Published 21/07/2022, 09:54 pm
Updated 21/07/2022, 09:54 pm
© Reuters.

By Scott Kanowsky 

Investing.com -- SAP SE (ETR:SAPG) shares fell by more than 4% on Thursday after the German business software firm lowered its annual profit guidance, citing the impact from costs linked to the war in Ukraine.

The group said it now expects adjusted operating income to come in at between €7.6B – €7.9B at constant currencies in 2022, down from the prior range of €7.8B – €8.25B.

The downgrade reflected a first-half charge worth about €350M caused by the group's decision to wind down operations in Russia and Belarus in the wake of the Kremlin's invasion of Ukraine. Also factoring into that expense was an accelerated move by customers to subscription-based cloud computing services and away from upfront software licensing, SAP said.

"Other impacts due to this rapidly evolving situation are currently unknown and could potentially subject our business to materially adverse consequences should the situation escalate beyond its current scope," SAP warned.

Quarterly adjusted operating income at SAP tumbled by 32% to €673B, also due to expenses related to the conflict in Ukraine.

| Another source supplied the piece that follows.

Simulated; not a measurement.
{"formula": "Ti2Ag", "space_group": "I4/mmm", "property": "relaxed structure and ground state", "method": {"name": "revPBE", "program": "dft", "in_general": "The crystal is relaxed with density functional theory in a plane-wave PAW code, using revPBE, a GGA functional, with spin. DFT starts from a learned potential's guess (PET-MAD or PET-OMat) where that lies near the starting structure, and from the starting structure too where the guess goes far. A few collinear magnetic orders are tried wherever a moment survives, and the relaxation keeps the starting symmetry unless such an order lowers it. All this is at 0 K, for perfectly ordered crystals, without zero-point energy, spin–orbit coupling, a Hubbard U or long-range dispersion forces."}, "structure": {"cell": {"a": 2.965, "c": 12.127}, "sites": [["Ti", "4e", 0, 0, 0.3273], ["Ag", "2a", 0, 0, 0]], "relaxed_in": "revPBE", "starting_structure": "a calculated one from the Materials Project", "before_relaxation": {"space_group": "I4/mmm", "cell": {"a": 2.945, "c": 11.824}, "sites": [["Ti", "4e", 0, 0, 0.3285], ["Ag", "2a", 0, 0, 0]]}}, "values": {"volume_Å3_per_atom": 17.77, "density_g_per_cm3": 6.34, "formation_energy_eV_per_atom": -0.06, "band_gap_eV": 0.0, "magnetic_order": "none"}, "notes_on_the_results": {"notes": ["Relaxed Ti₂Ag: space group I4/mmm, 3 atoms in the primitive cell, 17.77 Å³ per atom, 6.34 g/cm³", "Neighbours: Ti has 8 Ti (4 at 2.81 and 4 at 2.97 Å) and 4 Ag at 2.96 Å [cuboctahedron]. Ag has 8 Ti at 2.96 Å and 4 Ag at 2.97 Å [cuboctahedron].", "Formation energy: −0.060 eV per atom, from hcp Ti (space group P6_3/mmc) and fcc Ag (space group Fm-3m).", "Magnetism: no moments. No lower state came from starting with parallel spins.", "Band gap (revPBE): none, so it is a metal. The density of states at the Fermi level, averaged over about 0.1 eV, is 0.69 per eV per atom."]}, "run_times": {"this_calculation": ["revPBE single point, 4 runs (3 atoms): from 4 s (243 k-points, spin-polarised) to 5 s (576 k-points, spin-polarised, light settings) on 4 vCPUs, summing to 19 s.", "revPBE relaxation, 2 runs (3 atoms, 7 steps): 10 s (800 k-points) and 19 s (4,096 k-points) on 4 vCPUs (Intel Xeon).", "revPBE single point with band energies (3 atoms, 800 k-points, bands at 346 k-points): 7 s on 4 vCPUs (Intel Xeon).", "Together these used 3.7 vCPU-minutes."]}}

Profit margin for the period declined to 5.8% from 8.9%.

Meanwhile, total second quarter revenue rose by 13% to €7.52B, beating estimates of €7.32B, driven chiefly by a 34% uptick in revenue at the group's key cloud computing unit. SAP chief executive officer Christian Klein added in a statement that SAP's planned transition to the cloud was "ahead of schedule."

SAP also reiterated its full-year guidance for revenue and free cash flow.